Migration may happen twice a year – but that doesn’t make it any less spectacular! This post is about a 3-hour tour of Central Park on Friday, October 13th, starting at 8am, with Dr. Robert DeCandido – otherwise known as “Birding Bob” or the “Birdman of Central Park” – who for over the last 20 years has been hosting birding walks in the park. Our date (and time – an hour earlier than the Spring walk!) has been chosen with the idea of hitting the peak of the FALL migration season. When you sign up, you will be asked if you need binoculars – which you’re really going to want to have with you – and which you may be able to rent for the day. Members, please go to the SIGN-UP! tab on the menu ribbon to secure your spot ($35 each) and to get meet-up instructions. Can’t think of a better, more beautiful or more interesting way to spend several hours during the peak of Fall in Central Park. We will come up with a raindate if needed. This is a walking tour and you can leave at any point during it.

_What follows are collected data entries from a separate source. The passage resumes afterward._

Relaxed structures from a DFT study of the reaction N-H* + N-Hf(NH2)3* → (N)2Hf(NH2)2* + NH3 (condensation; following N-H* + HfCl4 → N-HfCl3* + HCl and then N-HfCl3* + NH3 → N-HfCl2(NH2)* + HCl and then N-HfCl2(NH2)* + NH3 → N-HfCl(NH2)2* + HCl and then N-HfCl(NH2)2* + NH3 → N-Hf(NH2)3* + HCl; the grafted Hf is bonded to one NH and one NH2 of the surface) on AlN(10-10), with one NH2 on each top Al and one H on each top N

They can include metastable forms and reference structures, such as a clean host or a free molecule. Learned potentials proposed many of the starting structures, and made any amorphous part.

A slab (Al48Cl2H37HfN61), relaxed in r2SCAN+rVV10 with the first 72 atoms held:
149
Lattice="10.556 0 0 -4.6852 8.7729 0 0 0 30" pbc="T T F"
H 1.182 0.505 6
H 3.92 1.971 6
H 6.657 3.428 6
H -1.161 4.895 6
H 1.577 6.352 6
H 4.315 7.818 6
H 2.739 0.37 6.476
H 5.476 1.83 6.475
H 8.215 3.294 6.476
H 0.396 4.754 6.476
H 3.135 6.218 6.476
H 5.872 7.679 6.476
N 1.778 0.233 6.77
N 4.515 1.695 6.77
N 7.253 3.156 6.77
N -0.566 4.62 6.77
N 2.173 6.081 6.771
N 4.91 7.544 6.77
H 8.093 1.277 7.665
H 0.274 2.738 7.665
H 3.012 4.201 7.665
H 5.75 5.662 7.665
H -2.068 7.125 7.665
H 0.67 8.586 7.665
Al 1.391 0.721 8.49
Al 4.128 2.183 8.49
Al 6.866 3.645 8.49
Al -0.952 5.107 8.49
Al 1.786 6.569 8.49
Al 4.524 8.031 8.49
N 8.298 0.921 8.608
N 0.48 2.384 8.607
N 3.218 3.846 8.607
N 5.956 5.308 8.607
N -1.863 6.77 8.607
N 0.875 8.232 8.607
N 3.023 0.95 9.423
N 5.761 2.412 9.423
N -2.057 3.875 9.423
N 0.681 5.337 9.423
N 3.418 6.799 9.423
N -4.4 8.261 9.423
Al 6.633 0.752 9.457
Al 9.371 2.214 9.457
Al 1.553 3.676 9.457
Al 4.29 5.138 9.457
Al 7.028 6.6 9.457
Al -0.79 8.062 9.457
Al 0.003 0.001 11.213
N 6.924 0.212 11.232
Al 2.741 1.463 11.213
N -0.894 1.674 11.232
Al 5.479 2.925 11.213
N 1.844 3.136 11.232
Al -2.339 4.387 11.213
N 4.581 4.598 11.232
Al 0.398 5.849 11.213
N -3.237 6.06 11.232
Al 3.136 7.311 11.213
N -0.499 7.522 11.232
Al 5.278 0.001 12.131
N 1.648 0.214 12.116
Al 8.016 1.463 12.131
N 4.386 1.676 12.116
Al 0.198 2.925 12.131
N 7.124 3.138 12.116
Al 2.936 4.387 12.131
N -0.694 4.6 12.116
Al 5.673 5.849 12.131
N 2.043 6.062 12.116
Al -2.145 7.311 12.131
N 4.781 7.524 12.116
Al 1.37 0.732 13.907
N 8.295 0.945 13.914
Al 4.109 2.196 13.905
N 0.476 2.407 13.919
Al 6.845 3.658 13.909
N 3.213 3.869 13.919
Al -0.974 5.119 13.907
N 5.951 5.33 13.922
Al 1.767 6.579 13.907
N -1.868 6.793 13.922
Al 4.503 8.042 13.904
N 0.87 8.253 13.921
Al 6.651 0.735 14.812
N 3.021 0.942 14.805
Al -1.173 2.196 14.816
N 5.751 2.406 14.808
Al 1.568 3.657 14.821
N -2.065 3.874 14.813
Al 4.306 5.114 14.828
N 0.67 5.331 14.808
Al 7.041 6.579 14.822
N 3.414 6.79 14.803
Al -0.774 8.04 14.82
N -4.407 8.252 14.803
Al 10.538 0.03 16.575
N 6.936 0.22 16.59
Al 2.727 1.492 16.576
N 9.656 1.679 16.597
Al 5.468 2.947 16.588
N 1.848 3.14 16.604
Al 8.199 4.405 16.597
N 4.583 4.597 16.618
Al 0.389 5.861 16.588
N -3.233 6.068 16.621
Al 3.127 7.333 16.578
N -0.504 7.519 16.623
N 1.653 0.208 17.416
N 4.397 1.646 17.434
N 7.128 3.113 17.434
N -0.688 4.58 17.446
N 2.056 6.04 17.421
N 4.794 7.507 17.428
Al 8.031 1.452 17.543
Al 0.213 2.891 17.534
Al -2.152 7.324 17.508
Al 0.63 8.747 17.517
Al 2.945 4.369 17.559
Al 5.683 5.829 17.56
H 1.419 0.601 18.345
H 4.242 1.892 18.415
H 6.935 3.508 18.369
H -0.753 4.83 18.439
H 1.856 6.394 18.365
H 4.568 7.83 18.377
N 0.505 2.279 19.224
N 0.998 8.255 19.237
N 8.322 0.927 19.268
N 3.163 4.065 19.331
N 5.967 5.235 19.261
N -2.04 7.034 19.385
H 1.974 8.474 19.462
H 9.282 0.931 19.594
H 1.387 2.59 19.619
H 5.105 4.814 19.616
H -2.227 6.061 19.62
H 3.476 3.231 19.81
H -2.82 7.562 19.779
H -0.187 2.493 19.931
H 7.753 1.281 20.027
H 2.542 4.548 19.97
H 6.314 5.826 20.002
Hf -0.221 7.707 20.687
Cl 0.088 5.278 20.795
Cl 3.124 0.929 21.007
N 0.734 7.914 22.462
H 1.197 7.175 22.971
H 0.697 8.737 23.048

A slab (Al48Cl2H37HfN61), relaxed in r2SCAN+rVV10 with the first 72 atoms held:
149
Lattice="10.556 0 0 -4.6852 8.7729 0 0 0 30" pbc="T T F"
H 1.182 0.505 6
H 3.92 1.971 6
H 6.657 3.428 6
H -1.161 4.895 6
H 1.577 6.352 6
H 4.315 7.818 6
H 2.739 0.37 6.476
H 5.476 1.83 6.475
H 8.215 3.294 6.476
H 0.396 4.754 6.476
H 3.135 6.218 6.476
H 5.872 7.679 6.476
N 1.778 0.233 6.77
N 4.515 1.695 6.77
N 7.253 3.156 6.77
N -0.566 4.62 6.77
N 2.173 6.081 6.771
N 4.91 7.544 6.77
H 8.093 1.277 7.665
H 0.274 2.738 7.665
H 3.012 4.201 7.665
H 5.75 5.662 7.665
H -2.068 7.125 7.665
H 0.67 8.586 7.665
Al 1.391 0.721 8.49
Al 4.128 2.183 8.49
Al 6.866 3.645 8.49
Al -0.952 5.107 8.49
Al 1.786 6.569 8.49
Al 4.524 8.031 8.49
N 8.298 0.921 8.608
N 0.48 2.384 8.607
N 3.218 3.846 8.607
N 5.956 5.308 8.607
N -1.863 6.77 8.607
N 0.875 8.232 8.607
N 3.023 0.95 9.423
N 5.761 2.412 9.423
N -2.057 3.875 9.423
N 0.681 5.337 9.423
N 3.418 6.799 9.423
N -4.4 8.261 9.423
Al 6.633 0.752 9.457
Al 9.371 2.214 9.457
Al 1.553 3.676 9.457
Al 4.29 5.138 9.457
Al 7.028 6.6 9.457
Al -0.79 8.062 9.457
Al 0.003 0.001 11.213
N 6.924 0.212 11.232
Al 2.741 1.463 11.213
N -0.894 1.674 11.232
Al 5.479 2.925 11.213
N 1.844 3.136 11.232
Al -2.339 4.387 11.213
N 4.581 4.598 11.232
Al 0.398 5.849 11.213
N -3.237 6.06 11.232
Al 3.136 7.311 11.213
N -0.499 7.522 11.232
Al 5.278 0.001 12.131
N 1.648 0.214 12.116
Al 8.016 1.463 12.131
N 4.386 1.676 12.116
Al 0.198 2.925 12.131
N 7.124 3.138 12.116
Al 2.936 4.387 12.131
N -0.694 4.6 12.116
Al 5.673 5.849 12.131
N 2.043 6.062 12.116
Al -2.145 7.311 12.131
N 4.781 7.524 12.116
Al 1.369 0.733 13.906
N 8.296 0.946 13.915
Al 4.109 2.197 13.904
N 0.475 2.407 13.921
Al 6.847 3.657 13.911
N 3.213 3.869 13.92
Al -0.974 5.118 13.908
N 5.951 5.329 13.923
Al 1.766 6.579 13.908
N -1.869 6.791 13.919
Al 4.502 8.042 13.904
N 0.872 8.253 13.919
Al 6.651 0.736 14.812
N 3.02 0.944 14.801
Al -1.172 2.196 14.823
N 5.751 2.407 14.808
Al 1.568 3.658 14.822
N -2.063 3.874 14.817
Al 4.305 5.115 14.829
N 0.67 5.331 14.809
Al 7.042 6.577 14.822
N 3.413 6.79 14.804
Al -0.775 8.04 14.812
N -4.408 8.251 14.802
Al 10.537 0.025 16.573
N 6.936 0.219 16.589
Al 2.725 1.495 16.57
N 9.657 1.676 16.608
Al 5.469 2.95 16.589
N 1.847 3.143 16.609
Al 8.201 4.403 16.602
N 4.582 4.599 16.62
Al 0.39 5.864 16.589
N -3.231 6.068 16.621
Al 3.126 7.332 16.58
N -0.504 7.519 16.606
N 1.652 0.21 17.407
N 4.391 1.652 17.427
N 7.131 3.108 17.435
N 2.056 6.041 17.427
N 4.796 7.503 17.429
Al 0.214 2.889 17.542
N -0.683 4.581 17.455
Al -2.145 7.329 17.499
Al 0.621 8.752 17.502
Al 8.028 1.446 17.553
Al 2.945 4.37 17.564
Al 5.687 5.826 17.562
H 1.428 0.612 18.333
H 4.248 1.876 18.415
H 6.924 3.512 18.365
H -0.755 4.832 18.447
H 1.837 6.403 18.365
H 4.566 7.828 18.375
N 5.973 5.212 19.25
N 0.935 8.25 19.214
N 8.313 0.905 19.272
N 0.543 2.311 19.25
N 3.141 4.038 19.337
N -1.998 7.061 19.363
H 1.917 8.39 19.474
H 9.256 0.882 19.638
H 1.342 2.817 19.628
H 5.128 4.799 19.642
H -2.062 6.082 19.63
H 3.433 3.192 19.809
H -2.815 7.499 19.788
H -0.2 2.447 19.926
H 7.713 1.208 20.03
H 2.66 4.615 20.017
H 6.432 5.716 19.994
H 2.177 0.827 20.522
Hf -0.265 7.828 20.731
N 3.074 0.601 20.935
Cl -0.048 5.381 21.013
H 3.224 1.252 21.699
Cl 1.056 8.468 22.591

A slab (Al48Cl2H37HfN61), relaxed in r2SCAN+rVV10 with the first 72 atoms held:
149
Lattice="10.556 0 0 -4.6852 8.7729 0 0 0 30" pbc="T T F"
H 1.182 0.505 6
H 3.92 1.971 6
H 6.657 3.428 6
H -1.161 4.895 6
H 1.577 6.352 6
H 4.315 7.818 6
H 2.739 0.37 6.476
H 5.476 1.83 6.475
H 8.215 3.294 6.476
H 0.396 4.754 6.476
H 3.135 6.218 6.476
H 5.872 7.679 6.476
N 1.778 0.233 6.77
N 4.515 1.695 6.77
N 7.253 3.156 6.77
N -0.566 4.62 6.77
N 2.173 6.081 6.771
N 4.91 7.544 6.77
H 8.093 1.277 7.665
H 0.274 2.738 7.665
H 3.012 4.201 7.665
H 5.75 5.662 7.665
H -2.068 7.125 7.665
H 0.67 8.586 7.665
Al 1.391 0.721 8.49
Al 4.128 2.183 8.49
Al 6.866 3.645 8.49
Al -0.952 5.107 8.49
Al 1.786 6.569 8.49
Al 4.524 8.031 8.49
N 8.298 0.921 8.608
N 0.48 2.384 8.607
N 3.218 3.846 8.607
N 5.956 5.308 8.607
N -1.863 6.77 8.607
N 0.875 8.232 8.607
N 3.023 0.95 9.423
N 5.761 2.412 9.423
N -2.057 3.875 9.423
N 0.681 5.337 9.423
N 3.418 6.799 9.423
N -4.4 8.261 9.423
Al 6.633 0.752 9.457
Al 9.371 2.214 9.457
Al 1.553 3.676 9.457
Al 4.29 5.138 9.457
Al 7.028 6.6 9.457
Al -0.79 8.062 9.457
Al 0.003 0.001 11.213
N 6.924 0.212 11.232
Al 2.741 1.463 11.213
N -0.894 1.674 11.232
Al 5.479 2.925 11.213
N 1.844 3.136 11.232
Al -2.339 4.387 11.213
N 4.581 4.598 11.232
Al 0.398 5.849 11.213
N -3.237 6.06 11.232
Al 3.136 7.311 11.213
N -0.499 7.522 11.232
Al 5.278 0.001 12.131
N 1.648 0.214 12.116
Al 8.016 1.463 12.131
N 4.386 1.676 12.116
Al 0.198 2.925 12.131
N 7.124 3.138 12.116
Al 2.936 4.387 12.131
N -0.694 4.6 12.116
Al 5.673 5.849 12.131
N 2.043 6.062 12.116
Al -2.145 7.311 12.131
N 4.781 7.524 12.116
Al 1.369 0.732 13.905
N 8.297 0.946 13.915
Al 4.109 2.197 13.904
N 0.475 2.407 13.921
Al 6.847 3.657 13.91
N 3.213 3.869 13.92
Al -0.973 5.118 13.908
N 5.951 5.328 13.922
Al 1.767 6.579 13.907
N -1.869 6.791 13.919
Al 4.502 8.041 13.904
N 0.872 8.253 13.918
Al 6.652 0.735 14.812
N 3.02 0.943 14.8
Al -1.172 2.195 14.823
N 5.751 2.407 14.808
Al 1.568 3.657 14.822
N -2.063 3.873 14.817
Al 4.306 5.114 14.83
N 0.67 5.33 14.809
Al 7.042 6.576 14.822
N 3.413 6.789 14.803
Al -0.775 8.04 14.812
N -4.407 8.251 14.801
Al 10.538 0.024 16.573
N 6.936 0.218 16.588
Al 2.726 1.494 16.57
N 9.658 1.675 16.607
Al 5.469 2.949 16.589
N 1.848 3.142 16.608
Al 8.201 4.402 16.602
N 4.583 4.598 16.62
Al 0.39 5.863 16.589
N -3.23 6.066 16.62
Al 3.127 7.331 16.58
N -0.504 7.518 16.605
N 1.653 0.208 17.407
N 4.391 1.651 17.427
N 7.131 3.107 17.435
N 2.057 6.04 17.426
N 4.796 7.502 17.427
Al 0.216 2.887 17.542
N -0.683 4.579 17.455
Al -2.144 7.327 17.499
Al 0.622 8.751 17.502
Al 8.029 1.445 17.552
Al 2.946 4.37 17.564
Al 5.688 5.826 17.562
H 1.428 0.611 18.332
H 4.245 1.874 18.414
H 6.927 3.509 18.366
H -0.757 4.829 18.447
H 1.84 6.402 18.364
H 4.566 7.827 18.374
N 0.549 2.307 19.248
N 0.936 8.248 19.214
N 8.319 0.906 19.271
N 3.141 4.045 19.338
N 5.976 5.215 19.25
N -1.994 7.06 19.362
H 1.916 8.392 19.478
H 9.264 0.886 19.631
H 1.359 2.802 19.618
H 5.129 4.813 19.649
H -2.059 6.08 19.629
H 3.462 3.212 19.814
H -2.809 7.498 19.788
H -0.186 2.452 19.931
H 7.721 1.204 20.033
H 2.643 4.61 20.015
H 6.442 5.719 19.989
H 2.177 0.817 20.524
Hf -0.262 7.826 20.734
N 3.073 0.594 20.941
Cl -0.047 5.381 21.022
H 3.218 1.248 21.703
Cl 1.067 8.476 22.586

A slab (Al48Cl2H37HfN61), relaxed in r2SCAN+rVV10 with the first 72 atoms held:
149
Lattice="10.556 0 0 -4.6852 8.7729 0 0 0 30" pbc="T T F"
H 1.182 0.505 6
H 3.92 1.971 6
H 6.657 3.428 6
H -1.161 4.895 6
H 1.577 6.352 6
H 4.315 7.818 6
H 2.739 0.37 6.476
H 5.476 1.83 6.475
H 8.215 3.294 6.476
H 0.396 4.754 6.476
H 3.135 6.218 6.476
H 5.872 7.679 6.476
N 1.778 0.233 6.77
N 4.515 1.695 6.77
N 7.253 3.156 6.77
N -0.566 4.62 6.77
N 2.173 6.081 6.771
N 4.91 7.544 6.77
H 8.093 1.277 7.665
H 0.274 2.738 7.665
H 3.012 4.201 7.665
H 5.75 5.662 7.665
H -2.068 7.125 7.665
H 0.67 8.586 7.665
Al 1.391 0.721 8.49
Al 4.128 2.183 8.49
Al 6.866 3.645 8.49
Al -0.952 5.107 8.49
Al 1.786 6.569 8.49
Al 4.524 8.031 8.49
N 8.298 0.921 8.608
N 0.48 2.384 8.607
N 3.218 3.846 8.607
N 5.956 5.308 8.607
N -1.863 6.77 8.607
N 0.875 8.232 8.607
N 3.023 0.95 9.423
N 5.761 2.412 9.423
N -2.057 3.875 9.423
N 0.681 5.337 9.423
N 3.418 6.799 9.423
N -4.4 8.261 9.423
Al 6.633 0.752 9.457
Al 9.371 2.214 9.457
Al 1.553 3.676 9.457
Al 4.29 5.138 9.457
Al 7.028 6.6 9.457
Al -0.79 8.062 9.457
Al 0.003 0.001 11.213
N 6.924 0.212 11.232
Al 2.741 1.463 11.213
N -0.894 1.674 11.232
Al 5.479 2.925 11.213
N 1.844 3.136 11.232
Al -2.339 4.387 11.213
N 4.581 4.598 11.232
Al 0.398 5.849 11.213
N -3.237 6.06 11.232
Al 3.136 7.311 11.213
N -0.499 7.522 11.232
Al 5.278 0.001 12.131
N 1.648 0.214 12.116
Al 8.016 1.463 12.131
N 4.386 1.676 12.116
Al 0.198 2.925 12.131
N 7.124 3.138 12.116
Al 2.936 4.387 12.131
N -0.694 4.6 12.116
Al 5.673 5.849 12.131
N 2.043 6.062 12.116
Al -2.145 7.311 12.131
N 4.781 7.524 12.116
Al 1.37 0.732 13.907
N 8.295 0.945 13.913
Al 4.108 2.196 13.905
N 0.476 2.406 13.918
Al 6.846 3.657 13.909
N 3.214 3.868 13.919
Al -0.974 5.119 13.907
N 5.951 5.329 13.922
Al 1.767 6.579 13.907
N -1.868 6.792 13.922
Al 4.503 8.042 13.904
N 0.871 8.252 13.92
Al 6.651 0.735 14.812
N 3.021 0.942 14.805
Al -1.172 2.196 14.817
N 5.751 2.406 14.807
Al 1.569 3.656 14.82
N -2.064 3.873 14.813
Al 4.306 5.114 14.828
N 0.67 5.331 14.808
Al 7.042 6.578 14.823
N 3.414 6.789 14.803
Al -0.774 8.04 14.82
N -4.407 8.252 14.803
Al 10.54 0.028 16.576
N 6.936 0.219 16.59
Al 2.728 1.491 16.576
N 9.657 1.678 16.597
Al 5.468 2.947 16.588
N 1.849 3.139 16.604
Al 8.2 4.403 16.597
N 4.584 4.596 16.618
Al 0.389 5.861 16.587
N -3.232 6.067 16.621
Al 3.127 7.332 16.578
N -0.503 7.518 16.622
N 1.654 0.207 17.416
N 4.397 1.645 17.434
N 7.129 3.111 17.433
N -0.687 4.579 17.446
N 2.056 6.039 17.419
N 4.795 7.506 17.428
Al 8.032 1.451 17.543
Al 0.214 2.891 17.534
Al -2.151 7.324 17.509
Al 0.631 8.746 17.516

CELEBRATING FALL: Birding Bob is in Central Park virtually every day of every season – and there are birds to be seen every day! But the big migrations of birds during the Spring and Fall offer more birds overall, more varieties and, often, quite rare birds to see. And we’ve chosen a day which should be at the peak of the Fall migration season. If you want to get a feel for what a bird walk with Birding Bob is like CLICK HERE for a video of one of his winter walks in Central Park.
One of the most interesting, active, artifacts in the middle of our City is the Birding Book kept at the Loeb Boathouse in Central Park where generations of birders have recorded their sitings of various species of birds in Central Park. While this has been supplanted by more techno-, immediate, ways of conveying information – it’s a historic artifact and reminder that Central Park has always been one of the best birding spots in the United States. There is a huge flyway right over it! Birders from all over the world make pilgrimages here because Central Park is a favorite stopping spot for birds migrating along the East Coast. According to Birding Bob, “On a good day, it’s possible to see about 125 different kinds of birds in the park.”

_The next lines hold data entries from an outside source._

Relaxed structures from a DFT study of an ordered monolayer of the amine C4H11N (R-NH2 → RNH2*, R = butyl) on bare Ru(0001)

They can include metastable forms, forms that only their symmetry keeps from distorting, and reference structures, such as a clean host or a free molecule. Many lattices were held, and may come from another functional. Learned potentials proposed many of the starting structures, and made any amorphous part.

A slab (4 C, 11 H, 1 N and 12 Ru atoms), relaxed in rev-vdW-DF2 with the first 6 atoms held:
28
Lattice="-4.0455 -2.3357 0 0 -4.6713 0 0 0 30" pbc="T T F"
Ru -2.697 -3.114 1
Ru 0 -3.114 1
Ru -1.349 -0.779 1
Ru -1.349 -3.893 3.126
Ru -2.697 -1.557 3.126
Ru 0 -1.557 3.126
Ru -4.042 -5.453 5.263
Ru -1.348 -5.449 5.267
Ru -2.69 -3.114 5.261
Ru -2.708 -6.228 7.313
Ru -1.351 -3.895 7.314
Ru -4.036 -3.889 7.408
N -0.23 -1.59 9.624
H -1.175 -1.179 9.66
H -0.324 -2.595 9.818
H -3.226 -2.229 10.225
H -2.394 -3.756 10.535
C -3.384 -3.263 10.59
H -0.894 -5.107 11.999
C -3.949 -3.27 12.01
H -0.095 -1.978 12.326
H -2.865 -6.211 12.726
H -2.056 -3.076 13.031
C -3.047 -2.586 13.036
H -0.534 -4.401 14.506
C -3.621 -2.61 14.453
H -3.81 -3.644 14.789
H -2.931 -2.144 15.174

One of the most popular birding spots in the Park is THE RAMBLE, a 36-acre heavily wooded spot right in the middle of the Park where, over the years, over 230 species have been spotted – including 40 which live there all year. “The diversity of birds there rivals, and in some cases is better than, some forests,” according to Tom Guida of the Smithsonian Migratory Bird Center.
Virtually no one thinks of Manhattan as much of a nature center – but at this particular time of year, in this very specific spot – it certainly is. Please join us for a great day, and if you want to prepare yourself CLICK HERE for the NYC Audubon Society’s Central Park Bird Checklist … and take a look below at Birding Bob’s Central Park Birding tips:
- Stay warm – or cool. Between morning and mid-morning temperatures change quite a bit. So dress in layers and add or subtract them as you go along. If the forecast is chilly – think about a scarf, hat and gloves and extra socks!
- Don’t get frustrated if you can’t identify the birds right away. Don’t worry about putting names on the birds, just enjoy the experience of the energy, flashing colors and Fall in Central Park.”
- Practice makes perfect. As with everything in life, the more you do it the better you get at it. Over time if you choose to do this with some regularity, you’ll start to see differences between the species, male and female birds and young and old.
- Location is the most important element of a good birdwatching experience. Birding Bob recommends heading to The Ramble (which is where we will spend all or part of the day) which is Central Park’s largest wooded area. Its meadows and lake draw tons of migrating birds.